At the time Prop A was passed, we were assured this law didn’t put city projects at risk. But a decade later, state law has changed, and our infrastructure funding is in jeopardy. Today, California can cut off public works funding to cities or counties, like the City of San Diego, that ban the use of PLAs. That puts us in danger of losing hundreds of millions in state funds — money that San Diego taxpayers contributed to the state in the first place, and money we need to deliver the infrastructure upgrades San Diegans expect and deserve.
Updating the law is simple: just lift the ban. Our measure doesn’t require using project labor agreements, it simply says that the city can evaluate each city construction project and gives the city the ability to decide what best serves taxpayers’ interests. Doing so will protect our infrastructure and protect San Diego’s state funding.
Those are values we certainly share, but the Safeguard San Diego Infrastructure measure isn’t even really about that – it’s focused on keeping state dollars flowing for San Diego projects, and our local tax dollars. The measure also strengthens citizen oversight to protect public projects from fraud and corruption.

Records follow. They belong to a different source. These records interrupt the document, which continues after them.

Q: What does HSE06 hybrid DFT give for La3AlO6 in Cmc21?
A: The calculated bandgap is 5.80 eV.

Q: What does r2SCAN meta-GGA give for AlF6In in R-3?
A: The atomic volume is 12.5 Å^3/atom.

Task: estimate the r2SCAN meta-GGA result for Li6O6RbSb in R-3m.
Answer: bulk modulus 98 GPa

Task: estimate the r2SCAN+rVV10 result for AsInTe3 in C2/m.
Answer: atomic volume 30.2 Å^3/atom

DFT results

Calculations on Al in an interstitial position in hexagonal InN with DD-RSH-CAM (remark: a further charge may be stable; a lower state may be missing; this method missed its lab check) yield a highest thermodynamically stable charge state of 3 e and a lowest stable defect charge state of 0.00 e.
With r2SCAN with HSE06 band edges, we obtain for a Cl dopant on a C site in monoclinic B4C [Cm, No. 8] (Wyckoff 2a site, 4-fold coordinated by B, mean neighbour distance 1.56 Å) (remark: a further charge may be stable) a highest thermodynamically stable charge state of 3 e.
Calculations on interstitial H in β-MoSi2 [P6222] with HSE06 hybrid DFT (remark: this method missed its lab check) yield a highest thermodynamically stable charge state of 1 e and a lowest stable defect charge state of 0.00 e.
Calculations on interstitial H in bixbyite In2O3 [Ia-3] with HSE06 hybrid DFT (remark: a lower state may be missing) yield a highest thermodynamically stable charge state of 1 e and a lowest stable defect charge state of 0.00 e.
With DD-RSH-CAM, we obtain for K in an interstitial position in 2H-WS2 (remark: a lower state may be missing; this method missed its lab check) a highest thermodynamically stable charge state of 1 e and a lowest stable defect charge state of 0.00 e.
With DD-RSH-CAM, we obtain for Nb on Bi's site in Aurivillius-phase SrBi2Ta2O9 [Cmc21] (remark: a further charge may be stable) a highest thermodynamically stable charge state of 2 e and a lowest stable defect charge state of 0.00 e.
With dielectric-dependent range-separated hybrid r2SCAN, we obtain for Zn-for-W substitution in a freestanding 2H-phase WSe2 monolayer a q_max (stable charge states) of 1 e and a lowest thermodynamically stable charge state of -2 e.
With r2SCAN with HSE06 band edges, we obtain for a Si dopant on a Zn site in wurtzite ZnO [P6_3mc, No. 186] (remark: a further charge may be stable) a highest thermodynamically stable charge state of 2 e and a lowest stable defect charge state of 0.00 e.
Calculations on H in an interstitial position in α-Al2O3 [R-3c, No. 167] with DD-RSH-CAM (remark: this method missed its lab check) yield a highest thermodynamically stable charge state of 1 e and a lowest stable defect charge state of -1 e.
Calculations on vanadium (V, which isn't a vacancy) on Al's site in zinc-blende AlAs [F-43m] with DD-RSH-CAM (remark: this method missed its lab check) yield a highest thermodynamically stable charge state of 0.00 e and a lowest stable defect charge state of -1 e.
With DD-RSH-CAM, we obtain for a Ti dopant on a Ga site in rhombohedral ZnInGaO4 [R3m, No. 160] (remark: a further charge may be stable; this method missed its lab check) a highest thermodynamically stable charge state of 1 e and a lowest stable defect charge state of 0.00 e.
Calculations on interstitial Mo in 1T-HfS2 [P-3m1] with HSE06 hybrid DFT (remark: a lower state may be missing; a further charge may be stable; this method missed its lab check) yield a highest thermodynamically stable charge state of 3 e and a lowest stable defect charge state of 0.00 e.
Calculations on a B dopant on a Mo site in 2H-MoSe2 with DD-RSH-CAM (remark: a charge may not be stable; this method missed its lab check) yield a highest thermodynamically stable charge state of 1 e and a lowest stable defect charge state of -2 e.
Calculations on a Sb dopant on a Te site in zincblende ZnTe with DD-RSH-CAM (remark: a lower state may be missing; a charge may not be stable; a further charge may be stable; this method missed its lab check) yield a highest thermodynamically stable charge state of 1 e.
With HSE06 hybrid DFT, we obtain for Ti in an interstitial position in w-AlN (remark: a lower state may be missing; this method missed its lab check) a highest thermodynamically stable charge state of 4 e and a lowest stable defect charge state of 0.00 e.
With DD-RSH-CAM, we obtain for a P dopant on an O site in wurtzite BeO (remark: a further charge may be stable; this method missed its lab check) a highest thermodynamically stable charge state of 5 e and a lowest stable defect charge state of -1 e.
With DD-RSH-CAM, we obtain for an Au dopant on a Zr site in baddeleyite (ZrO2) a highest thermodynamically stable charge state of 1 e and a lowest stable defect charge state of -3 e.
With DD-RSH-CAM, we obtain for a Si dopant on a N site in monoclinic ScAl7N8 [Cm, No. 8] (chemically ordered alloy, 2a site, 4 Al neighbors, mean bond length 1.94 Å) (remark: a charge may not be stable; the carriers may be the host's own; this method missed its lab check) a highest thermodynamically stable charge state of 7 e.
Calculations on C in an interstitial position in rhombohedral YOF with r2SCAN with HSE06 band edges (remark: a further charge may be stable; a lower state may be missing) yield a highest thermodynamically stable charge state of 4 e and a lowest stable defect charge state of 0.00 e.
Calculations on an As dopant on a N site in c-BN with HSE06 hybrid DFT (remark: a charge may not be stable) yield a highest thermodynamically stable charge state of 2 e.
Calculations on Zr on Y's site in YAl3N4 [Cm] (an ordered alloy) with HSE06 hybrid DFT (remark: a lower state may be missing; a further charge may be stable; this method missed its lab check) yield a highest thermodynamically stable charge state of 1 e and a lowest stable defect charge state of 0.00 e.
Calculations on a P dopant on a Pb site in tetragonal PbTiO3 with DD-RSH-CAM (remark: a further charge may be stable; this method missed its lab check) yield a highest thermodynamically stable charge state of 3 e and a lowest stable defect charge state of 0.00 e.
Calculations on an Ir dopant on a Si site in sinoite (Si2ON2) with DD-RSH-CAM (remark: the carriers may be the host's own; a charge may not be stable) yield a highest thermodynamically stable charge state of 2 e.
With r2SCAN+rVV10 with HSE06 band edges, we obtain for Co on In's site in zinc-blende InP [F-43m] (remark: a charge may not be stable; a further charge may be stable; this method missed its lab check) a highest thermodynamically stable charge state of 2 e.
Calculations on Cu in an interstitial position in tetragonal ZrSiO4 [I4_1/amd, No. 141] with r2SCAN with HSE06 band edges (remark: a lower state may be missing; the carriers may be the host's own; a further charge may be stable) yield a highest thermodynamically stable charge state of 3 e and a lowest stable defect charge state of -1 e.
With HSE06 hybrid DFT, we obtain for a C dopant on an O site in rutile GeO2 (remark: a further charge may be stable) a highest thermodynamically stable charge state of 0.00 e and a lowest stable defect charge state of -1 e.
With r2SCAN+rVV10 with HSE06 band edges, we obtain for a B dopant on a Cd site in wurtzite CdS (remark: this method missed its lab check) a highest thermodynamically stable charge state of 1 e and a lowest stable defect charge state of 0.00 e.
With r2SCAN with HSE06 band edges, we obtain for interstitial N in HfO2 [Pca21] (remark: a lower state may be missing; a further charge may be stable) a highest thermodynamically stable charge state of 3 e and a lowest stable defect charge state of -3 e.
Calculations on a Ru dopant on a Ga site in CuAu-I GaAlAs2 (alloy with an ordered atomic arrangement) with DD-RSH-CAM yield a highest thermodynamically stable charge state of 1 e and a lowest stable defect charge state of -2 e.
With r2SCAN with HSE06 band edges, we obtain for a Pd dopant on a Ge site in zincblende GeSi [F-43m, No. 216] (remark: a further charge may be stable) a highest thermodynamically stable charge state of 0.00 e.
Calculations on a vanadium dopant on a Si site in 3C-SiC [F-43m, No. 216] with DD-RSH-CAM (remark: a lower state may be missing; a further charge may be stable; this method missed its lab check) yield a highest thermodynamically stable charge state of 1 e and a lowest stable defect charge state of -1 e.
Calculations on a C dopant on an O site in cubic Cu2O [Pn-3m, No. 224] with r2SCAN with HSE06 band edges yield a highest thermodynamically stable charge state of 2 e.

Computed values

Within LDA, TiTaAl6 (P4/mmm, tetragonal) is found to have a density of states within about 0.4 eV of the Fermi level of 0.317 states/eV per atom.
Compound	Theory	Work of separation [J/m²]	Shortest distance across [Å]	Interface dipole [eV]
vacancy-ordered double perovskite Cs2ZrCl6 (110) with a tetragonal CuGaTe2 (110) overlayer	r2SCAN+rVV10	0.12	3.44	0.05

Simulation summary

According to r2SCAN, RuCuGa2 [Cmme] has an electronic density of states at the Fermi level N(E_F) of 0.31 per eV per atom.
At the r2SCAN+rVV10 level, GeSbSe [Pnna, orthorhombic] shows an electron occupation of the 4s subshell per germanium atom of 1.4, a band center ε_4s − E_VBM of occupied Ge states of -8.79 eV, an electron occupation of the 4p subshell per germanium atom of 2.4, an electron occupation of the 5s subshell per antimony atom of 1.7, a band center ε_5s − E_VBM of occupied Sb states of -8.43 eV and an electron occupation of the 5p subshell per antimony atom of 3.1.
At the r2SCAN+rVV10 level, Tl2AgScCl6 [I4/m, tetragonal] shows a cell volume per atom of 26 A^3/atom.
According to r2SCAN, Ra3Rh(CN)3 [P63/m] has an electron occupation of the 4d subshell per rhodium atom of 8.1, a band center ε_4d − E_VBM of occupied Rh states of -3.28 eV, an electron occupation of the 2p subshell per carbon atom of 2.7, a band center ε_2p − E_VBM of occupied C states of -5.82 eV, an electron occupation of the 2p subshell per nitrogen atom of 3.9 and a band center ε_2p − E_VBM of occupied N states of -5.46 eV.
According to r2SCAN, Eu3Ga8 [Immm, orthorhombic] has a K_0 of 56 GPa.
According to r2SCAN+rVV10, FrRbO2 [C2/c, monoclinic] has a calculated bandgap of 1.9 eV.
According to r2SCAN, Sr2Au3Sn5 [Ibam] has a cell volume per atom of 26 A^3/atom.
At the HSE06 level, Cs2PaUO6 [Fm-3m, cubic] shows a calculated bandgap of 3.8 eV.
According to r2SCAN+U, MnAlCrO4 [Imma] has a net magnetic moment μ of 0.3 μB per atom. As measured, MnAlCrO4 (spinel, Fd-3m) has a saturation moment per atom of 0.179 μB (0 K).
At the HSE06 level, Tl3VO4 [Imm2] shows a calculated bandgap of 3.4 eV.
At the r2SCAN level, MoPd6Pt2 [C2/m] shows a real part of the dielectric function at 633 nm of -20 and an ε_2 at 633 nm of 38.
According to r2SCAN with spin–orbit coupling, C9H9BrN2O4 [P-1, triclinic] has a bandgap (r2SCAN, SOC included) of 2.53 eV.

With DFT (r2SCAN), we obtain for orthorhombic calcium manganese oxide(100) (slab thickness = 10.7 Å) (remark: not the ground state) a magnetic moment per atom of 0.60 Bohr magnetons per atom. With PBE+D3, we obtain for a neutral native O interstitial in Zn4GeSiO8 (I-4) (42-atom cell, chemical potentials of the pure elements) (remark: doubtful: it includes the strain energy of another functional's geometry) an energy of formation of 1.73 eV. Calculations on Ta3Nb3C2N (P3) with PET-MAD-S 1.6 (machine-learned potential) yield a GH of 99.65 GPa, a Young's modulus E in the Hill approximation of 261.9 GPa, an ω_max(Γ) of the simulation cell of 632.0 cm-1, an alloy formation enthalpy from the P31m parent compounds TaNbN and TaNbC of -3.543 meV per atom, a Poisson's ratio νH in the Hill approximation of 0.314 and a longitudinal wave velocity of the polycrystalline aggregate of 5.647 km/s. As measured, bulk GaInO3 (β-Ga2O3 type, C2/m) has a band gap of 3.3 eV (approximate). Calculations on GaInO3(0001) (R-3) (slab thickness = 14.1 Å) with DFT-LDA yield a computed energy band gap of 1.77 eV. With DFT (PBE), we obtain for CoGa2(001) (P4/mmm) (slab thickness = 5.7 Å) a nearest-neighbor distance averaged over all atoms of 2.525 angstrom, a geometric slab thickness excluding atomic radii of 3.169 angstrom and a shortest interatomic distance of 2.525 angstrom. Calculations on a sheet of tetradymite-type Sb2SeTe2 (R-3m) (3L) with PBE+D3(BJ) yield an ionization potential (IP) of 4.64 eV. With LAK, we obtain for MgSn2O3(010) (P2_1/m) (slab thickness = 6.0 Å) an ionization potential (IP) of 4.76 eV. With revPBE, we obtain for a (001)-oriented surface of potassium tetrafluoropalladate(II) (K2PdF4) (I4/mmm) (slab thickness = 6.4 Å) (remark: doubtful) a γ_surf of 0.20 J/m2. With DFT-LDA, we obtain for manganese aluminum (MnAl) (P4/mmm) a magnetic moment per atom of 1.18 Bohr magnetons per atom. With DFT (PBEsol), we obtain for a neutral missing Te atom (next to 3 Cd and 1 Hg) in Cd3Hg3Se2Te4 (P1) (24 atoms/cell) an average outward displacement of the defect's nearest neighbors of -0.125 angstrom and a maximum change in position of a host atom of 1.694 angstrom. Experiment gives VO2 (P21/c) a work function of 4.81 eV. Calculations on rutile vanadium(IV) oxide(001) (slab thickness = 5.7 Å) with vdW-DF2 yield a work function of 5.21 eV. With DFT (PBE), we obtain for Al substituting for Ge in CdGeN2 (P3m1) (under +1% of biaxial strain in the (0001) plane (on the ordered crystal's own axes), 11.1% Al) (remark: doubtful) an average DOS within approximately ±0.4 eV of the Fermi level of 0.177 states/eV per atom. Calculations on Hf2ZrMoC4 (C2/m) with PET-OMat-S (machine-learned potential) yield a lowest ω_opt(Γ) (< 0 if imaginary) of 113.4 cm-1. With DFT (PBEsol), we obtain for Cd2STe (P3m1) an a-axis length of 4.352 angstrom, a cell parameter along the c axis of 7.147 angstrom, a ρ_calc of 5.446 g/cm³, a nearest-neighbor distance averaged over all atoms of 2.600 angstrom and a mean S–neighbor distance (4 nearest neighbors) of 2.582 angstrom. Calculations on CdZn2SeTe2 (P3m1) with hybrid DFT (HSE06) yield a computed energy band gap of 1.16 eV. Calculations on N replacing O (site 2 of 4) in magnesium aluminium oxide (MgAl2O4) (R3m) (sublattice concentration 1/16) with PBE+D4 yield a M_tot per cell of 1 Bohr magnetons and a largest atomic spin magnetic moment of 0.792 Bohr magnetons.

It requires full taxpayer transparency on any construction contract over $10,000. And it prohibits discrimination of any kind on public works projects, so every worker has a fair chance to get ahead.
A broad, city-wide coalition has formed to “Safeguard San Diego,” representing people across partisan and ideological lines. We even have support from people like the former Executive Director of the San Diego County Taxpayers Association, who supported the PLA ban in 2012 but recognizes the need to align the city’s contracting laws with state law so we don’t lose state funds.
The small cadre of developers and contractors who profit from the ban will try to convince you this is controversial, but it’s not. Once our colleagues on City Council put this measure on the ballot, it will be up to the voters to choose between corporate profits and San Diego’s future.
And we trust the voters to decide. Together, we can safeguard state funding to keep San Diego strong and our economy growing today and in the future.
We increasingly live in a community of haves and have nots. I am flummoxed as to how workers on the lower end of the economic scale can afford to live in the county in which they work. The anti-PLA group’s goal was to be able to pay the lowest possible wages and benefits. Should we, who benefit from and pay for this work through our taxes want to impoverish those on the lower end of the scale? I think not.
Separately though, I’ve got a friend who is a high level executive at a major local construction company that builds hotels, business centers, and the like. She says they always go with PLAs because they ensure that the work will be done by properly trained people on time.